X-ray spectra measured at observation angles of ${180}^{\circ }$ (left) and $0^{\circ }$ (right) by the two Ge(i) detectors in coincidence with 10 MeV/u ${\mathrm{Pb}}^{81+}$ projectiles detected after the electron cooler of the CRYRING@ESR storage ring. X-ray energies are given in the laboratory frame.

Figure 3

Two-dimensional presentation of the coincidence time $\mathrm{\Delta }t$ versus the x-ray emission observed a $0^{\circ }$ (laboratory frame).

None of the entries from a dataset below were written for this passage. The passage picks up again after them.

junction between Ga0.8125In0.1875As and In0.0625Al0.9375As0.125P0.875 on a (001) GaAs substrate / ML-HSE06 with spin–orbit coupling (remark: this method failed a lab check) / conduction-band offset (second layer minus the first layer): -0.02 eV
junction between In0.0625Al0.125Ga0.8125As0.3125P0.6875 and In0.375Al0.625As0.75P0.25 on a (001) InP substrate / ML-HSE06 with spin–orbit coupling (remark: this method failed a lab check) / conduction-band offset (second layer minus the first layer): 0.29 eV
In0.875Ga0.125As/InAs0.75P0.25 on GaSb(001) / ML-HSE06 with spin–orbit coupling (remark: this method failed a lab check) / conduction-band offset (second layer minus the first layer): 0.12 eV
junction between GaSb0.8125As0.1875 and In0.6875Al0.3125As0.5P0.5 on a (001) InP substrate / ML-HSE06 with spin–orbit coupling (remark: this method failed a lab check) / conduction-band offset (second layer minus the first layer): -0.21 eV
junction between cadmium selenide and Hg0.25Zn0.75Se0.1875Te0.8125 on a (001) ZnTe substrate / ML-HSE06 with spin–orbit coupling (remark: this method failed a lab check) / conduction-band offset (second layer minus the first layer): 0.61 eV
AlP/In0.125Al0.75Ga0.125P0.8125Sb0.1875 on GaAs(001) / ML-HSE06 with spin–orbit coupling (remark: this method failed a lab check) / conduction-band offset (second layer minus the first layer): 0.31 eV
junction between In0.125Ga0.875As0.6875P0.3125 and Al0.375In0.625P on a (110) GaAs substrate / ML-HSE06 with spin–orbit coupling (remark: this method failed a lab check) / conduction-band offset (second layer minus the first layer): 0.16 eV
GaAs0.375Sb0.625/In0.8125Al0.125Ga0.0625As0.75Sb0.25 on CdSe(110) / ML-HSE06 with spin–orbit coupling (remark: this method failed a lab check) / conduction-band offset (second layer minus the first layer): -0.21 eV
junction between In0.5Ga0.5P0.125Sb0.875 and Al0.125In0.875As on a (001) GaSb substrate / ML-HSE06 with spin–orbit coupling (remark: this method failed a lab check) / conduction-band offset (second layer minus the first layer): -0.54 eV
In0.25Al0.75P/GaAs0.5P0.5 on GaSb(001) / ML-HSE06 with spin–orbit coupling (remark: this method failed a lab check) / conduction-band offset (second layer minus the first layer): -0.19 eV
junction between Al0.6875In0.3125P and CdS0.375Se0.375Te0.25 on a (110) GaSb substrate / ML-HSE06 with spin–orbit coupling (remark: this method failed a lab check) / conduction-band offset (second layer minus the first layer): -0.24 eV
junction between Cd0.9375Zn0.0625Te and Al0.875Ga0.125As0.1875Sb0.8125 on a (001) GaSb substrate / ML-HSE06 with spin–orbit coupling (remark: this method failed a lab check) / conduction-band offset (second layer minus the first layer): 0.38 eV
junction between Ge0.6875Si0.3125 and Sn0.0625Ge0.9375 on a (001) GaP substrate / ML-HSE06 with spin–orbit coupling (remark: this method failed a lab check) / conduction-band offset (second layer minus the first layer): -0.05 eV
In0.75Al0.25As0.3125P0.125Sb0.5625/Hg0.3125Mg0.6875S0.0625Se0.125Te0.8125 on MgSe0.1875Te0.8125(110) / ML-HSE06 with spin–orbit coupling (remark: this method failed a lab check) / conduction-band offset (second layer minus the first layer): 0.52 eV
junction between Al0.375In0.625P and Al0.75In0.25As on a (001) AlSb substrate / ML-HSE06 with spin–orbit coupling (remark: this method failed a lab check) / conduction-band offset (second layer minus the first layer): 0.06 eV
junction between indium antimonide and Al0.1875In0.8125Sb on a (001) In0.75Ga0.25Sb substrate / ML-HSE06 with spin–orbit coupling (remark: this method failed a lab check) / conduction-band offset (second layer minus the first layer): 0.20 eV
junction between AlP0.125As0.875 and Al0.5Ga0.5As0.375Sb0.625 on a (001) GaP substrate / ML-HSE06 with spin–orbit coupling (remark: this method failed a lab check) / conduction-band offset (second layer minus the first layer): 0.06 eV
Al0.8125Ga0.1875P/Al0.25Ga0.75As on GaAs(001) / ML-HSE06 with spin–orbit coupling (remark: this method failed a lab check) / conduction-band offset (second layer minus the first layer): 0.43 eV
junction between In0.125Al0.375Ga0.5N and Ga0.9375Al0.0625N on a (0001) GaN substrate / ML-HSE06 with spin–orbit coupling (remark: this method failed a lab check) / conduction-band offset (second layer minus the first layer): 0.02 eV
junction between Ga0.25In0.75P and aluminum arsenide on a (001) GaSb substrate / ML-HSE06 with spin–orbit coupling (remark: this method failed a lab check) / conduction-band offset (second layer minus the first layer): 0.34 eV
junction between InSb0.0625As0.9375 and GaSb0.625P0.375 on a (110) In0.77Ga0.23P substrate / ML-HSE06 with spin–orbit coupling (remark: this method failed a lab check) / conduction-band offset (second layer minus the first layer): 0.80 eV
junction between Zn0.6875Mg0.3125S0.125Se0.875 and germanium on a (001) Si0.8125Ge0.1875 substrate / ML-HSE06 with spin–orbit coupling (remark: this method failed a lab check) / conduction-band offset (second layer minus the first layer): 0.00 eV
junction between Ga0.9375In0.0625As and In0.125Ga0.875As0.5625P0.4375 on a (001) GaAs substrate / ML-HSE06 with spin–orbit coupling (remark: this method failed a lab check) / conduction-band offset (second layer minus the first layer): 0.19 eV
junction between Ge0.15625Si0.84375 and Al0.6875In0.3125As on a (001) GaAs substrate / ML-HSE06 with spin–orbit coupling (remark: this method failed a lab check) / conduction-band offset (second layer minus the first layer): 0.65 eV
GaP0.4375Sb0.5625/In0.5Al0.4375Ga0.0625As0.875Sb0.125 on GaSb(001) / ML-HSE06 with spin–orbit coupling (remark: this method failed a lab check) / conduction-band offset (second layer minus the first layer): -0.15 eV
junction between gallium antimonide and Cd0.875Mg0.125S0.8125Se0.1875 on a (110) InAs substrate / ML-HSE06 with spin–orbit coupling (remark: this method failed a lab check) / conduction-band offset (second layer minus the first layer): -0.67 eV
junction between Hg0.5625Mg0.4375S0.5625Te0.4375 and Hg0.5Zn0.5S0.9375Se0.0625 on a (001) Ge substrate / ML-HSE06 with spin–orbit coupling (remark: this method failed a lab check) / conduction-band offset (second layer minus the first layer): -0.22 eV
junction between Hg0.3125Mg0.6875Se0.1875Te0.8125 and magnesium telluride on a (001) CdTe substrate / ML-HSE06 with spin–orbit coupling (remark: this method failed a lab check) / conduction-band offset (second layer minus the first layer): 1.09 eV
In0.4375Ga0.5625P0.3125Sb0.6875/In0.875Al0.125As on AlP0.0625Sb0.9375(001) / ML-HSE06 with spin–orbit coupling (remark: this method failed a lab check) / conduction-band offset (second layer minus the first layer): -0.42 eV
junction between AlP0.6875As0.3125 and In0.125Al0.125Ga0.75P on a (001) GaAs substrate / ML-HSE06 with spin–orbit coupling (remark: this method failed a lab check) / conduction-band offset (second layer minus the first layer): 0.31 eV
junction between Ga0.75In0.25N and Ga0.6875Al0.3125N on a (10−10) ZnO substrate / ML-HSE06 with spin–orbit coupling (remark: this method failed a lab check) / conduction-band offset (second layer minus the first layer): 0.85 eV
junction between Al0.75Ga0.25As0.375P0.4375Sb0.1875 and Al0.75Ga0.25As0.625P0.375 on a (001) GaAs substrate / ML-HSE06 with spin–orbit coupling (remark: this method failed a lab check) / conduction-band offset (second layer minus the first layer): -0.03 eV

The coincidence time refers to the time difference between photon (start) and particle (stop) detections (relative timescale). $\mathrm{\Delta }{t}_1\approx 30$ ns refers to the cooler section; $\mathrm{\Delta }{t}_2\approx 40$ ns refers to the region outside the electron cooler.

Figure 4

State-selective rate coefficients ${\alpha }_{nl}$ calculated for RR into bare lead ions for the flattened electron velocity distribution with $k{T}_{\perp }=2.59$ meV and $k{T}_{\parallel }=51.8\mu \mathrm{eV}$ at the CRYRING@ESR electron cooler. A relativistic description of the RR process for inner shells up to $n=10$ is considered here, whereas for higher shells the nonrelativistic dipole approximation is applied.

Figure 5

Differential cross sections per vacancy calculated within the framework of the rigorous relativistic theory applied for RR of free electrons with bare lead ions at a relative electron-ion energy of 2.59 meV. (a) For the $K$ shell and (b) for the various levels of the $L$ shell (solid line: $2p_{3/2}$; dash-dotted line: $2p_{1/2}$; dashed line: $2s_{1/2}$).

Figure 6

The Lyman series and the $K$-RR measured at $0^{\circ }$ (top) and ${180}^{\circ }$ (bottom) relative to the ion-beam axis (thin gray lines). The thick red lines display results of the simulation (for details see the text). The intensity of the $K$-RR line is used for normalization. In the level diagram all possible transition types between the states with $n=1,2$ in H-like lead are shown.

Figure 7

X-ray spectra associated with prompt $L$-RR and $M$-RR radiation together with characteristic Balmer and Paschen transitions measured by two Ge(i) detectors placed at $0^{\circ }$ (top) and ${180}^{\circ }$ (bottom) with respect to the ion-beam axis (thin gray lines). The thick blue lines give the results of the cascade simulation. Two intense Balmer transitions are Balmer-${\alpha }_1, 3(j=5/2)\to 2(j=3/2)$, and Balmer-${\alpha }_2, 3(j=3/2)\to 2(j=1/2)$. In the level diagram the Balmer transitions relevant for our measurement are shown.

Figure 8

Cascade calculations of the characteristic line intensities as a function of the flight time of the charge-exchanged ${\mathrm{Pb}}^{81+}$ ions at 10 MeV/u at the electron cooler of the CRYRING@ESR storage ring. All line intensities are normalized to the $K$-RR population [gray solid (upper) line: Ly-${\alpha }_1/K$-RR; gray dash-dotted line: Ly-${\alpha }_2/K$-RR; blue solid (lower) line: Balmer-${\alpha }_1/K$-RR; blue dashed line: Balmer-${\alpha }_2/K$-RR; red dotted line: Paschen-$\alpha /K$-RR]. Calculations are performed for recombination into excited projectile states up to $n=165$.

Figure 9

Experimental results in comparison with the time-dependent theoretical model (gray columns) for characteristic line intensities normalized to that of the $K$-RR population. White columns with horizontal stripes show experimental data at $0^{\circ }$; white columns with vertical stripes show experimental data at ${180}^{\circ }$.